* **WHAT NEEDS TO BE DONE**
Once the line containing "N 9.969 1.831 8.112" is found in the entries below, restate it and each following line word for word, stopping after the line containing "N 7.111 2.821 9.872".

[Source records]
☆ ☆ ☆ ☆

Relaxed structures: InGaAl2N4

Films of InGaAl2N4 with (010) faces were cut to different thicknesses. Each has the bulk's composition, and bare surfaces. Indices refer to the conventional cell of the ordered crystal (Cm). On the hexagonal axes of the simpler crystal in which Ga and In aren't told apart, (010) is of the type {11-20}. The in-plane lattice was held at the bulk's, and all atoms relaxed.

The (010) surface of InGaAl2N4 (Cm), 4.8 Å film, relaxed in PBEsol (Quantum ESPRESSO):
24
Lattice="10.5255 0.0007 0 -0.0286 5.6014 0 0 0 16.2231" pbc="T T F"
N 7.111 2.821 6.351
N 1.863 2.69 6.46
In 2.665 4.596 6.489
N 4.696 4.735 6.546
N 9.841 4.597 6.602
Al 0.098 2.954 6.738
Al 5.359 3.058 6.72
Ga 7.99 4.425 6.665
Al 10.488 0.001 8.112
N 1.853 0.113 8.112
Al 5.243 0.051 8.112
In 7.838 1.82 8.112
N 9.969 1.831 8.112
Ga 2.583 1.896 8.112
N 4.641 1.918 8.112
N 7.135 5.444 8.112
Al 0.098 2.954 9.486
Al 5.359 3.058 9.503
Ga 7.99 4.425 9.558
N 9.841 4.597 9.621
In 2.665 4.596 9.734
N 4.696 4.735 9.678
N 1.863 2.69 9.763
N 7.111 2.821 9.872

The (010) surface of InGaAl2N4 (Cm), 6.4 Å film, relaxed in PBEsol (Quantum ESPRESSO):
32
Lattice="10.5255 0.0007 0 -0.0286 5.6014 0 0 0 17.8346" pbc="T T F"
N 7.127 2.854 6.333
N 1.842 2.689 6.443
In 2.667 4.576 6.469
N 4.694 4.687 6.528
Al 5.377 3.03 6.74
Ga 7.981 4.448 6.749
N 9.825 4.598 6.718
Al 0.113 2.979 6.859
Al 5.264 0.029 8.022
In 7.876 1.849 8.026
Ga 2.615 1.861 8.002
N 4.646 1.879 8.049
Al 10.506 0.037 8.12
N 1.867 0.088 8.059
N 7.142 5.483 8.133
N 9.991 1.864 8.189
N 4.714 4.664 9.646
N 1.893 2.682 9.702
Al 5.229 2.838 9.715
Al -0.013 2.829 9.813
N 7.116 2.889 9.776
In 2.599 4.649 9.808
Ga 7.863 4.662 9.832
N 9.895 4.68 9.786
Al 5.39 0.179 10.976
Al 0.129 0.229 11.094
Ga 2.732 1.647 11.086
N 4.577 1.797 11.116
N 9.971 1.887 11.306
In 7.944 1.775 11.366
N 7.09 5.49 11.391
N 1.878 0.053 11.502

The (010) surface of InGaAl2N4 (Cm), 8.1 Å film, relaxed in PBEsol (Quantum ESPRESSO):
40
Lattice="10.5255 0.0007 0 -0.0286 5.6014 0 0 0 19.4462" pbc="T T F"
N 7.102 2.84 6.302
In 2.676 4.59 6.449
N 1.861 2.699 6.451
N 4.695 4.699 6.599
Ga 7.974 4.428 6.701
N 9.82 4.583 6.676
Al 0.12 2.97 6.82
Al 5.373 3.038 6.785
N 1.858 0.115 8.02
In 7.876 1.839 7.993
Ga 2.613 1.885 8.042
Al 5.273 0.035 8.102
Al 10.501 0.009 8.107
N 4.645 1.888 8.119
N 7.152 5.472 8.102
N 9.995 1.842 8.152
N 1.937 2.696 9.723
Al 0.02 2.791 9.723
Al 5.226 2.854 9.723
N 7.118 2.857 9.723
Ga 7.885 4.628 9.723
In 2.61 4.711 9.723
N 4.742 4.723 9.723
N 9.917 4.655 9.723
Al 5.273 0.035 11.344
Al 10.501 0.009 11.339
N 9.995 1.842 11.294
N 4.645 1.888 11.328
N 7.152 5.472 11.344
N 1.858 0.115 11.426
Ga 2.613 1.885 11.404
In 7.876 1.839 11.453
Al 0.12 2.97 12.626
Al 5.373 3.038 12.661
Ga 7.974 4.428 12.746
N 9.82 4.583 12.77
N 4.695 4.699 12.847
N 1.861 2.699 12.995
In 2.676 4.59 12.997
N 7.102 2.84 13.144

☆ ☆ ☆ ☆

* **OUTPUT FOR THIS TASK**
N 9.969 1.831 8.112
Ga 2.583 1.896 8.112
N 4.641 1.918 8.112
N 7.135 5.444 8.112
Al 0.098 2.954 9.486
Al 5.359 3.058 9.503
Ga 7.99 4.425 9.558
N 9.841 4.597 9.621
In 2.665 4.596 9.734
N 4.696 4.735 9.678
N 1.863 2.69 9.763
N 7.111 2.821 9.872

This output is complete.